_Task to carry out:_ Which four qualities does the text about the radio station KVIL attribute to its talent, right after saying that "No one sounded like a jock"? List them all.

After all this time, students of radio still reflect on the brilliance of KVIL (Dallas-Ft. Worth). I was lucky enough to be an early-twenties guy arriving in Dallas to take a great job with the then globally renowned TM Companies. On arrival there as a northern “radio snob” raised on Chicago and Detroit behemoths, I naively thought nothing in DFW would compare. It took two weeks to digest 103.7 KVIL at which point I proclaimed to no one in particular, this is the greatest radio I’ve ever heard.

 

KVIL broke all the rules starting with exquisite talent development. No one sounded like a jock; instead they were intimate, personal, always upbeat and listener-empowering. Ron Chapman (now a Hall of Famer) was the personification of morning ringmasters in the Metroplex, nearly as revered as the Cowboys’ franchise. Behind the KVIL larger-than-life aura was Fairbanks Broadcasting, smart enough to bring Canadian George Johns to the project, entrusting Johns and Chapman with keeping their market-leader so out in front they played in another league. The rest of the DFW market incidentally was no roll-over; exceptional talent, programming, and marketing. But there was only one KVIL. Nothing the station did was conventional…when everyone else was going east, KVIL was going west. KVIL’s winning streak ran-long, until a couple of corporate sales in the nineties meant a different direction. It took about six months to deconstruct what Fairbanks’ years had built in Highland Park.

 

Today, many still reverently speak of KVIL’s gilded run including a fun remembrance which underscores the typical brilliance of “K-VIL’s” thinking. One day the largest TV franchise in Dallas-Fort Worth challenged the KVIL staff to a charity tug-of-war across the Trinity River. Everyone at the station was jacked-up, sporting new T-shirts with bright red “KVIL” across the front. The team was pumped beyond measure; that is until Ron Chapman gathered his staff and said, “Hey gang, we’re going to lose.” Perplexed, the horrified staff moaned “but why?” Chapman went on to explain that if KVIL won, they’d probably not make the evening news. But if they lost, they’d be assured of at least a five minute slot in front of hundreds of thousands of DFW viewers! Ron told them their job was to prolong the tug as long as physically possible, then collapse into the Trinity River.

 

As predicted later that night you could still see the big red KVIL letters on wet, muddy T-shirts and to top it all, you could see them for a total ten minutes over both TV newscasts. George Johns summed it up with the not-so-obvious: “sometimes you have to lose to win.”

_Data extract:_
Relaxed structures: Fm-3m BaF2(110) on I4/mcm KN3(001)

4 cells of BaF2(110) on 3 of KN3(001), with [1-10] along [1-10]; the film is strained by +4.4% and −1.6% in the plane and −1.3% along its normal. The learned potential PET-MAD placed the film on the substrate, for up to three pairs of terminations. DFT then relaxed up to 6 Å on each side of the interface, with the rest of the substrate held and the rest of the film rigid, and the same atoms of each slab alone.

The interface (36 Ba, 72 F, 36 K and 108 N atoms), relaxed in r2SCAN+rVV10:
252
Lattice="6.0584 6.0584 0 -12.1168 6.0584 0 0 0 53.76" pbc="T T F"
N 0.84 2.202 6.978
N -6.051 3.033 6.969
N 0.008 3.033 6.969
N -6.887 3.86 6.964
N -0.828 3.86 6.964
N -5.218 8.26 6.978
N 0.84 8.26 6.978
N -6.051 9.091 6.969
N -6.887 9.919 6.964
K -0.003 0.003 8.39
K -3.022 3.035 8.393
K 3.036 3.035 8.393
K -6.061 6.061 8.39
K -0.003 6.061 8.39
K -3.022 9.093 8.393
N -0.829 2.195 10.105
N -0.001 3.029 10.101
N -5.231 3.861 10.101
N 0.827 3.861 10.101
N -6.887 8.254 10.105
N -0.829 8.254 10.105
N -6.059 9.087 10.101
N -0.001 9.087 10.101
N -5.231 9.92 10.101
N -8.255 5.228 10.184
N -2.197 5.228 10.184
N 3.862 5.228 10.184
N -9.084 6.061 10.194
N -3.026 6.061 10.194
N 3.033 6.061 10.194
N -9.915 6.891 10.19
N -3.857 6.891 10.19
N 2.201 6.891 10.19
K 0 0.005 11.906
K -3.031 3.033 11.908
K 3.028 3.033 11.908
K -6.058 6.063 11.906
K 0 6.063 11.906
K -3.031 9.091 11.908
N 0.836 2.193 13.65
N -6.058 3.029 13.65
N 0 3.029 13.65
N -6.894 3.865 13.65
N -0.836 3.865 13.65
N -9.923 5.223 13.65
N -3.865 5.223 13.65
N 2.193 5.223 13.65
N -9.088 6.058 13.65
N -3.029 6.058 13.65
N 3.029 6.058 13.65
N -8.252 6.894 13.65
N -2.193 6.894 13.65
N 3.865 6.894 13.65
N -5.223 8.252 13.65
N 0.836 8.252 13.65
N -6.058 9.088 13.65
N -6.894 9.923 13.65
K 0 0 15.377
K -3.029 3.029 15.377
K 3.029 3.029 15.377
K -6.058 6.058 15.377
K 0 6.058 15.377
K -3.029 9.088 15.377
N -0.836 2.193 17.104
N -6.058 3.029 17.104
N 0 3.029 17.104
N -5.223 3.865 17.104
N 0.836 3.865 17.104
N -8.252 5.223 17.104
N -2.194 5.223 17.104
N 3.865 5.223 17.104
N -9.088 6.058 17.104
N -3.029 6.058 17.104
N 3.029 6.058 17.104
N -9.923 6.894 17.104
N -3.865 6.894 17.104
N 2.193 6.894 17.104
N -6.894 8.252 17.104
N -0.836 8.252 17.104
N -6.058 9.088 17.104
N -5.223 9.923 17.104
K 0 0 18.831
K -3.029 3.029 18.831
K 3.029 3.029 18.831
K -6.058 6.058 18.831
K 0 6.058 18.831
K -3.029 9.088 18.831
N 0.836 2.193 20.557
N -6.058 3.029 20.557
N 0 3.029 20.557
N -6.894 3.865 20.557
N -0.836 3.865 20.557
N -9.923 5.223 20.557
N -3.865 5.223 20.557
N 2.193 5.223 20.557
N -9.088 6.058 20.557
N -3.029 6.058 20.557
N 3.029 6.058 20.557
N -8.252 6.894 20.557
N -2.193 6.894 20.557
N 3.865 6.894 20.557
N -5.223 8.252 20.557
N 0.836 8.252 20.557
N -6.058 9.088 20.557
N -6.894 9.923 20.557
K -6.064 6.058 22.216
K -3.029 9.082 22.216
K -0.033 0.031 22.332
K -2.998 2.995 22.332
K 2.999 3.048 22.343
K 0.019 6.028 22.341
N -5.214 3.838 23.943
N -8.28 5.222 23.916
N -3.864 6.864 23.913
N -5.247 9.932 23.943
N -3.035 6.035 24.02
N -9.107 6.052 24.022
N -0.823 8.239 24.004
N -6.903 8.263 24.005
N -6.074 9.098 23.971
N 0.012 9.068 23.97
N -0.012 3.017 24.111
N 0.817 3.847 24.066
N -2.206 5.208 24.127
N 3.838 5.2 24.123
N 3.005 6.031 24.119
N -9.933 6.882 24.129
N 2.174 6.863 24.121
N -0.846 2.182 24.166
K -6.082 6.045 25.544
K -3.04 9.059 25.543
K -3.072 3.043 25.911
K -6.038 12.076 25.913
K -0.201 6.194 25.991
K -8.94 8.885 25.999
N 2.022 5.048 27.067
N 2.852 5.877 27.079
N 3.681 6.706 27.069
N -4.172 5.209 27.226
N -9.05 5.687 27.218
N -3.396 6.09 27.218
N -8.163 6.46 27.202
N -2.622 6.977 27.2
N -3.873 10.969 27.225
F 0.841 1.714 29.508
F -1.311 3.866 29.511
F -5.861 8.406 29.517
F -0.677 9.282 29.52
F 3.855 4.757 29.649
Ba -6.286 5.816 29.729
F 1.732 6.88 29.651
Ba -3.268 8.856 29.729
Ba -1.742 1.283 29.824
Ba 1.273 4.299 29.801
F -8.792 5.303 29.917
F -3.78 6.35 29.917
Ba -2.517 5.072 31.724
Ba -10.07 6.567 31.724
Ba 0.503 8.105 31.665
Ba -7.037 9.586 31.664
F -2.884 2.431 31.809
F 2.405 3.151 31.796
F -5.187 4.652 31.797
F 0.126 5.43 31.797
F 5.465 6.199 31.809
F -7.394 6.98 31.796
F -2.104 7.747 31.796
F -4.432 9.954 31.796
F 0.896 1.655 33.928
F -1.37 3.921 33.928
F 3.935 4.672 33.899
F -8.957 5.449 33.911
Ba -6.295 5.816 33.934
F -3.634 6.185 33.911
F 1.647 6.959 33.899
F -5.923 8.473 33.922
Ba -3.268 8.846 33.934
F -0.611 9.218 33.923
Ba -1.756 1.268 33.957
Ba 1.281 4.306 33.953
F -2.888 2.409 36.073
F 2.413 3.166 36.073
F -5.16 4.68 36.073
Ba -2.51 5.059 36.073
F 0.141 5.438 36.073
F 5.442 6.195 36.073
Ba -10.083 6.574 36.073
F -7.432 6.952 36.073
F -2.131 7.71 36.073
Ba 0.52 8.088 36.073
Ba -7.053 9.603 36.073
F -4.403 9.981 36.073
Ba -1.752 1.272 38.22
F 0.898 1.651 38.22
F -1.374 3.923 38.22
Ba 1.277 4.302 38.22
F 3.927 4.68 38.22
F -8.947 5.438 38.22
Ba -6.296 5.816 38.22
F -3.646 6.195 38.22
F 1.655 6.952 38.22
F -5.917 8.467 38.22
Ba -3.267 8.845 38.22
F -0.616 9.224 38.22
F -2.888 2.409 40.367
F 2.413 3.166 40.367
F -5.16 4.68 40.367
Ba -2.51 5.059 40.367
F 0.141 5.438 40.367
F 5.442 6.195 40.367
Ba -10.083 6.574 40.367
F -7.432 6.952 40.367
F -2.131 7.71 40.367
Ba 0.52 8.088 40.367
Ba -7.053 9.603 40.367
F -4.403 9.981 40.367
Ba -1.753 1.271 42.498
F 0.906 1.643 42.537
F -1.377 3.928 42.535
Ba 1.276 4.3 42.498
F 3.936 4.672 42.537
F -8.95 5.442 42.535
Ba -6.297 5.815 42.498
F -3.637 6.187 42.537
F 1.652 6.957 42.535
F -5.921 8.471 42.535
Ba -3.268 8.844 42.498
F -0.608 9.216 42.537
F -2.883 2.403 44.656
F 2.409 3.172 44.656
F -5.164 4.686 44.656
F 0.146 5.432 44.656
F 5.438 6.201 44.656
F -7.427 6.947 44.656
F -2.135 7.715 44.656
F -4.397 9.976 44.656
Ba -2.511 5.057 44.763
Ba -10.084 6.572 44.763
Ba 0.518 8.086 44.763
Ba -7.055 9.601 44.763
Ba -1.751 1.271 46.67
Ba 1.278 4.3 46.67
Ba -6.295 5.815 46.67
Ba -3.266 8.844 46.67
F 0.804 1.748 46.776
F -1.272 3.823 46.772
F 3.833 4.777 46.776
F -8.845 5.338 46.772
F -3.74 6.292 46.776
F 1.757 6.852 46.772
F -5.816 8.367 46.772
F -0.711 9.321 46.776

The strained slab of Fm-3m BaF2(110) alone (36 Ba and 72 F atoms), relaxed in r2SCAN+rVV10:
108
Lattice="6.0584 6.0584 0 -12.1168 6.0584 0 0 0 30.24" pbc="T T F"
F 0.776 1.763 6.582
F -1.32 3.861 6.573
F 3.805 4.793 6.582
F -8.829 5.307 6.585
F -3.711 6.25 6.575
F 1.71 6.89 6.573
F -5.799 8.337 6.585
F -0.682 9.279 6.575
Ba -1.786 1.297 6.67
Ba 1.244 4.326 6.67
Ba -6.272 5.781 6.668
Ba -3.242 8.81 6.667
Ba -2.515 5.054 8.61
Ba -10.087 6.568 8.579
Ba 0.514 8.084 8.61
Ba -7.058 9.597 8.579
F -2.89 2.4 8.7
F 2.397 3.172 8.679
F -5.169 4.679 8.7
F 0.139 5.429 8.7
F 5.426 6.201 8.679
F -7.426 6.935 8.677
F -2.139 7.708 8.7
F -4.396 9.964 8.677
F 0.902 1.636 10.809
F -1.381 3.92 10.817
F 3.931 4.666 10.809
F -8.962 5.442 10.81
Ba -6.307 5.816 10.85
F -3.649 6.188 10.817
F 1.648 6.95 10.817
F -5.933 8.472 10.81
Ba -3.277 8.845 10.85
F -0.62 9.217 10.817
Ba -1.753 1.263 10.85
Ba 1.276 4.292 10.85
F -2.894 2.404 12.979
F 2.407 3.161 12.979
F -5.166 4.676 12.979
Ba -2.515 5.055 12.979
F 0.135 5.433 12.979
F 5.436 6.191 12.979
Ba -10.088 6.569 12.979
F -7.438 6.948 12.979
F -2.137 7.705 12.979
Ba 0.514 8.084 12.979
Ba -7.059 9.598 12.979
F -4.409 9.977 12.979
Ba -1.758 1.268 15.126
F 0.892 1.647 15.126
F -1.379 3.919 15.126
Ba 1.271 4.297 15.126
F 3.922 4.676 15.126
F -8.953 5.433 15.126
Ba -6.302 5.812 15.126
F -3.651 6.191 15.126
F 1.65 6.948 15.126
F -5.923 8.463 15.126
Ba -3.273 8.841 15.126
F -0.622 9.22 15.126
F -2.894 2.404 17.273
F 2.407 3.161 17.273
F -5.166 4.676 17.273
Ba -2.515 5.055 17.273
F 0.135 5.433 17.273
F 5.436 6.191 17.273
Ba -10.088 6.569 17.273
F -7.438 6.948 17.273
F -2.137 7.705 17.273
Ba 0.514 8.084 17.273
Ba -7.059 9.598 17.273
F -4.409 9.977 17.273
Ba -1.759 1.267 19.404
F 0.901 1.639 19.443
F -1.383 3.923 19.441
Ba 1.27 4.296 19.404
F 3.93 4.668 19.443
F -8.956 5.438 19.441
Ba -6.303 5.811 19.404
F -3.643 6.183 19.443
F 1.647 6.952 19.441
F -5.926 8.467 19.441
Ba -3.274 8.84 19.404
F -0.614 9.212 19.443
F -2.889 2.399 21.562
F 2.403 3.167 21.561
F -5.17 4.682 21.561
F 0.14 5.428 21.562
F 5.432 6.196 21.561
F -7.432 6.943 21.562
F -2.141 7.711 21.561
F -4.403 9.972 21.562
Ba -2.517 5.053 21.669
Ba -10.09 6.568 21.669
Ba 0.512 8.082 21.669
Ba -7.061 9.597 21.669
Ba -1.757 1.266 23.576
Ba 1.272 4.296 23.576
Ba -6.301 5.81 23.576
Ba -3.272 8.839 23.576
F 0.798 1.744 23.682
F -1.278 3.819 23.678
F 3.827 4.773 23.682
F -8.851 5.333 23.678
F -3.746 6.288 23.682
F 1.752 6.848 23.678
F -5.821 8.363 23.678
F -0.717 9.317 23.682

_Completed task:_
- Intimate
- Personal
- Always upbeat
- Listener-empowering